Creating a connection to an ADLS Databricks cluster - Cloud

Talend Cloud Data Management Platform Studio User Guide

EnrichVersion
Cloud
EnrichProdName
Talend Cloud
EnrichPlatform
Talend Management Console
Talend Studio
task
Design and Development

Before you begin

  • You have selected the Profiling perspective of Talend Studio.
  • You have added the JDBC driver to the Studio.

Procedure

  1. In the DQ Repository tree view, expand Metadata and right-click DB Connections.
  2. Click Create DB connection.
    The Database Connection wizard is displayed.
  3. Enter a name and click Next.

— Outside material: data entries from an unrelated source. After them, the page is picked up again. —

DFT results

* magnesium cadmium zinc oxide Mg3Cd2Zn2O7 (Cm, #8), neutral cadmium on the zinc site (site 2 of 2), 42-atom cell, from the pure elements: BLYP (remark: doubtful: it includes the strain energy of another functional's geometry) defect formation energy 1.53 eV
* barium gallium aluminum sulfide BaGaAlS4 (P4/nbm, #125), neutral gallium self-interstitial, 28-atom cell, from the pure elements: DFT (PBEsol) defect formation energy 1.79 eV
* Ga4PAs2Sb (Pm, #6), neutral antimony vacancy defect, 32-atom cell, from the pure elements: HSE06 hybrid DFT (remark: doubtful: it includes the strain energy of another functional's geometry) defect formation energy 2.58 eV
* Sc3CoAu2 intermetallic (P4/mmm, #123), neutral gold on the scandium site (14-fold site), 24-atom cell, from the pure elements: r2SCAN meta-GGA defect formation energy 0.97 eV
* VTa3NbC5 (R3m), neutral V-on-Nb antisite, 40-atom cell, from the pure elements: HSE06 hybrid DFT (remark: doubtful: it includes the strain energy of another functional's geometry) defect formation energy 0.59 eV
* LaPdCuZn (R3m), neutral Cu-on-Pd antisite, 32-atom cell, from the pure elements: PET-OMat-S (machine-learned potential) defect formation energy 1.06 eV
* MgScRhPt intermetallic (F-43m, #216), neutral platinum vacancy defect, 32-atom cell, from the pure elements: HSE06 hybrid DFT (remark: doubtful: it includes the strain energy of another functional's geometry) defect formation energy 2.80 eV
* ScZrRuGa intermetallic (P4mm, #99), neutral interstitial oxygen atom, 32-atom cell, from the pure elements: optPBE-vdW (remark: doubtful: it includes the strain energy of another functional's geometry) defect formation energy -3.34 eV
* Sc2NiAg intermetallic (P4/mmm, #123), neutral silver on the scandium site, 32-atom cell, from the pure elements: HSE06 hybrid DFT (remark: doubtful: it includes the strain energy of another functional's geometry) defect formation energy 0.50 eV
* TaPd14Cu (P4/mmm), neutral Cu-on-Pd antisite (site 3 of 5), 32-atom cell, from the pure elements: DFT (PBEsol) defect formation energy 0.04 eV
* lithium rhodium selenide LiRhSe2 (P-3m1, #164), neutral rhodium self-interstitial, 36-atom cell, from the pure elements: DFT (PBEsol) defect formation energy 2.10 eV
* ThP2S6 (P4_2/m, #84), neutral phosphorus vacancy defect, 36-atom cell, from the pure elements: HSE06 hybrid DFT defect formation energy 3.35 eV
* TiW6 intermetallic (R-3m, #166), neutral titanium vacancy defect, 28-atom cell, Ti-rich: PET-OMAD-S (machine-learned potential) defect formation energy 4.06 eV
* HfPt2Ag intermetallic (P4/mmm, #123), neutral platinum on the hafnium site, 32-atom cell, from the pure elements: r2SCAN meta-GGA defect formation energy 2.96 eV
* Li2BF5 (I4_1/amd, #141), neutral fluorine vacancy defect (4-fold site), 32-atom cell, from the pure elements: LAK (remark: doubtful: it includes the strain energy of another functional's geometry) defect formation energy 7.44 eV
* NbAuAl2 (P4/mmm), neutral Al-on-Nb antisite, 32-atom cell, from the pure elements: WC (remark: doubtful: it includes the strain energy of another functional's geometry) defect formation energy 1.79 eV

DFT results

MACE-MPA-0 (machine-learned potential) run on Ba2La2O2S3 [C2/m] finished: volume = 26.1 Å^3/atom
SevenNet-0 (machine-learned potential) run on Zr6Cr3CuIr2 [No. 65] (remark: without LO-TO splitting) finished: ω_max(Γ) = 236 cm⁻¹
vdW-DF3-opt1 run on K2MgZrS4 [P2/m] finished: directionally averaged hole effective mass (harmonic mean) = 0.630 m_e
DFT (LDA) run on BaMg2Au2 [No. 139] (remark: doubtful: it includes the strain energy of another functional's geometry) finished: ΔEf = -0.60 eV atom⁻¹
DFT-r2SCAN run on SrCa2As2 [No. 164] (remark: without LO-TO splitting) finished: ω_max(Γ) = 219 cm⁻¹
DFT-HSE06 run on TaRu5 [No. 38] finished: computed electronic band gap = 0.00 eV
DFT-r2SCAN run on CrSbF6 [R-3], on the lattice of MoSbF6 finished: net magnetic moment μ = 0.38 μB/atom
DFT-PBEsol run on Na4Zr2Se3S3 [Cm] finished: transverse wave speed cT in a polycrystalline solid = 2.048 km s⁻¹, Debye temperature (elastic) = 239.8 K
r2SCAN+rVV10+SOC run on Mg2Al5In [No. 21] finished: volume = 18.3 Å^3/atom
HSEsol run on CaO2 [No. 71], under 2.5 GPa finished: computed electronic band gap = 3.95 eV
DFT-PBEsol run on RbLiHfF6 [No. 149] finished: computed smallest valence-to-conduction band gap at the same k-point = 7.416 eV
GW (G₀W₀@HSE06) run on MgY2GeN4 [I-42m] finished: computed smallest valence-to-conduction band gap at the same k-point = 3.396 eV
PET-OMat-S (machine-learned potential) run on SnPbGe2Si8 [No. 1], (010) plane strained biaxially by +2.4% finished: strain energy = 11.11 meV per atom, mean in-plane normal stress in the tension-positive convention = 3.129 GPa
DFT (LDA) run on W5Cu [No. 65] finished: DOS within ~0.2 eV of EF = 0.816 states/eV per atom
M06 run on TiGeO4 [No. 119], (001) plane strained biaxially by +2% finished: computed smallest valence-to-conduction band gap at the same k-point = 4.769 eV
DFT-r2SCAN run on PbBiVO5 [No. 2], uniaxial [001] strain of -0.5% (remark: doubtful: two programs disagree under PBEsol) finished: unit-cell edge length a = 5.909 Å [experiment: PbBiVO5 (P-1): a = 5.609, b = 7.111, c = 7.298 Å (298 K, X-ray and neutron diffraction, on the paper's own axes)]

The other fields are optional.
  4. Select JDBC as the DB Type.
  5. In the JDBC URL field, enter the URL of your ADLS Databricks cluster. To get the URL:
    1. Go to Azure Databricks.
    2. In the clusters list, click the cluster you want to connect to.
    3. Expand the Advanced Options section and select the JDBC/ODBC tab.
    4. Copy the content of the JDBC URL field. The URL format is jdbc:spark://<server-hostname>:<port>/default;transportMode=http;ssl=1;httpPath=<http-path>;AuthMech=3.
      Note: To encrypt the token in a safer way, it is recommended to enter the UID and PWD parameters in the Database Connection wizard of Talend Studio.
  6. Go back to the Database Connection wizard.
  7. Paste the JDBC URL.
  8. Add the JDBC driver to the Drivers list:
    1. Click the [+] button. A new line is added to the list.
    2. Click the […] button next to the new line. The Module dialog box is displayed.
    3. In the Platform list, select the JDBC driver and click OK. You are back to the Database Connection wizard.
  9. Click Select class name next to the Driver Class field and select com.simba.spark.jdbc4.Driver.
  10. Enter the User Id and Password.
  11. In Mapping file, select Mapping Hive.
    You have the following configuration:
  12. Click Test Connection.
    • If the test is successful, click Finish to close the wizard.
    • If the test fails, verify the configuration.